In this PR, relying on hybrid backed-unbacked symints, deferred runtime asserts, and the function _is_supported_equivalence(), we add a flag allow_complex_guards_as_runtime_asserts which allows the user to compile exported programs containing these guards and maintain dynamism, while adding correctness checks as runtime assertions in the graph.

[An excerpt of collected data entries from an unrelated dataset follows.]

Calculated properties

According to WC, the (110) surface of zinc-blende BP (F-43m) (4.8 Å film) has a WF of 5.78 eV.

At the GGA-PBEsol level, AlAs₄In₅P₂ (Pmm2) shows a ΔE_f of -0.23 eV per atom.

According to r2SCAN+D4, an Au-for-Ag substitution (Au_Ag) in AgIn₂Na₃ (Fd-3m) (1/4 substitution) (remark: doubtful: it includes the strain energy of another functional's geometry) has an energy of substitution of -0.66 eV.

At the GGA-PBEsol level, the ordered Hf₀.₅Zr₀.₅C (10-10) surface (R-3m) (4.7 Å slab) shows a density of electronic states g(E) within roughly 0.2 eV on either side of the Fermi level of 0.827 states/eV per atom.

According to rSCAN, the ordered Ge₀.₂₅Si₀.₇₅ (100) surface (Fmm2) (11.7 Å thick hydrogen-passivated film) (remark: doubtful: it includes the strain energy of another functional's geometry) has an E_surf with the bulk solid and H₂ molecules as reference states of 0.195 J m⁻².

According to GGA-PBE, the AlAs₃GaIn₃N₂ (010) surface (Cm) (5.8 Å slab) has a theoretical direct band gap of 0.596 eV.

At the PET-OMat-S (machine-learned potential) level, Co₂Mn (P-3m1) shows a ΔE_f of 0.07 eV per atom.

At the MACE-MPA-0+D3(BJ) (machine-learned potential) level, O₁₂SeTe₃ (P-1) shows a mean atomic volume of 11.6 Å^3/atom.

At the GGA-PBE level, Ca₃GeSi₅ (R3) shows a density of electronic states g(E) within roughly 0.4 eV on either side of the Fermi level of 0.177 states/eV per atom and a ΔE_mix vs. P-3m1 CaGe₂ and P-3m1 CaSi₂ of 6.446 meV atom⁻¹.

According to r2SCAN+SOC, fluorite-type lutetium dihydride (Fm-3m) has a density of electronic states g(E) within roughly 0.4 eV on either side of the Fermi level of 0.182 states/eV per atom.

At the r²SCAN level, the (111) surface of NiSi2 (Fm-3m) (12.4 Å film) (remark: doubtful: it includes the strain energy of another functional's geometry) shows a surface energy of 1.13 J m⁻².

In the lab, InP (F-43m) shows a surface energy of 0.86 J/m² ((110) face, fracture surface energy). According to GGA-PBE, the (001) surface of rock-salt InP (Fm-3m) (13.8 Å film) has a surface energy of 0.37 J m⁻².

At the PET-OMAD-S (machine-learned potential) level, a neutral missing Cd atom (V_Cd) (site 2 of 2) in ordered Cd₀.₅Zn₀.₅S (R3m) (32-atom cell, μ_i = μ_i(pure element)) shows an E_form of 3.57 eV.

According to BLYP, a Zr-for-Nb substitution (Zr_Nb) in B₂NbTi (Amm2) (1/7 substitution) (remark: doubtful: it includes the strain energy of another functional's geometry) has an energy of substitution of 0.36 eV.

According to PET-MAD-S 1.6 (machine-learned potential), AgCl₄Cs₂F₂In (I4/mmm) (remark: doubtful: the cell and its end members may not have kept one structure) has a ΔE_mix vs. Fm-3m Cs₂AgInCl₆ and Fm-3m Cs₂AgInF₆ of 30.05 meV atom⁻¹.

According to HSE, a sheet of BAs (P63/mmc) (4 layers) has a CBM depth below vacuum of 4.88 eV.

According to GGA-PBE, the Co₂PdPt (110) surface (Pmmm) (6.5 Å slab) has a net magnetization of 1.19 μ_B/atom.

Measurements on GaAs (F-43m) find a volume of 22.59 Å³/atom (diffraction). According to GGA-PBEsol, gallium(III) arsenide (I-4m2) has a mean atomic volume of 22.7 Å^3/atom.

According to GGA-PBE, AsGa₃NP (P3m1) has a density of electronic states g(E) within roughly 0.4 eV on either side of the Fermi level of 0.082 states/eV per atom.

At the RPBE level, C₅Hf₃TaW (Imm2) (remark: doubtful: it includes the strain energy of another functional's geometry) shows a ΔE_mix vs. Immm Ta₄WC₅ and Immm Hf₄WC₅ of -8.249 meV atom⁻¹.

According to r2SCAN+D3(BJ), HfS₆Se₂Sn₃ (C2/m) has a mean atomic volume of 23.8 Å^3/atom.

According to LDA+SOC, a 2D form of ordered Sn₀.₅Ge₀.₅SSe (Pm) (2 monolayers) (remark: doubtful) has a CBM depth below vacuum of 6.21 eV.

At the GGA-PBEsol level, a neutral missing Bi atom (V_Bi) in eulytine (bismuth orthosilicate) (38-atom host supercell) (remark: doubtful) shows a net magnetic moment of the simulation cell (spin only) of 0.229 Bohr magnetons and a largest on-site spin moment of 0.010 Bohr magnetons.

At the PET-MAD-S 1.6 (machine-learned potential) level, a neutral W vacancy (site 1 of 2) in TaW3Si8 (Pmmm) (24-atom cell, from the pure elements) shows an E_form of 4.11 eV.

Hybrid backed-unbacked symints allow us to easily bypass "implicit" guards emitted from computation - guards that we ~expect to be true. Popular examples revolve around reshapes:

# reshape
def forward(self, x, y):  # x: [s0, s1], y: [s2]
    return x.reshape([-1]) + y  # guard s0 * s1 = s2

This leads to the following exported program

class GraphModule(torch.nn.Module):
    def forward(self, x: "f32[s0, s1]", y: "f32[s2]"):
        sym_size_int: "Sym(s2)" = torch.ops.aten.sym_size.int(y, 0)
        mul: "Sym(-s2)" = -1 * sym_size_int;  sym_size_int = None
        sym_size_int_1: "Sym(s0)" = torch.ops.aten.sym_size.int(x, 0)
        sym_size_int_2: "Sym(s1)" = torch.ops.aten.sym_size.int(x, 1)
        mul_1: "Sym(s0*s1)" = sym_size_int_1 * sym_size_int_2;  sym_size_int_1 = sym_size_int_2 = None
        add: "Sym(s0*s1 - s2)" = mul + mul_1;  mul = mul_1 = None
        eq: "Sym(Eq(s0*s1 - s2, 0))" = add == 0;  add = None
        _assert_scalar = torch.ops.aten._assert_scalar.default(eq, "Runtime assertion failed for expression Eq(s0*s1 - s2, 0) on node 'eq'");  eq = None

        view: "f32[s0*s1]" = torch.ops.aten.view.default(x, [-1]);  x = None
        add_1: "f32[s0*s1]" = torch.ops.aten.add.Tensor(view, y);  view = y = None
        return (add_1,)

Another case is symbol divisibility:

def forward(self, x):  # x: [s0, s1]
    return x.reshape([-1, x.shape[0] - 1])  # Eq(Mod(s0 * s1, s0 - 1), 0)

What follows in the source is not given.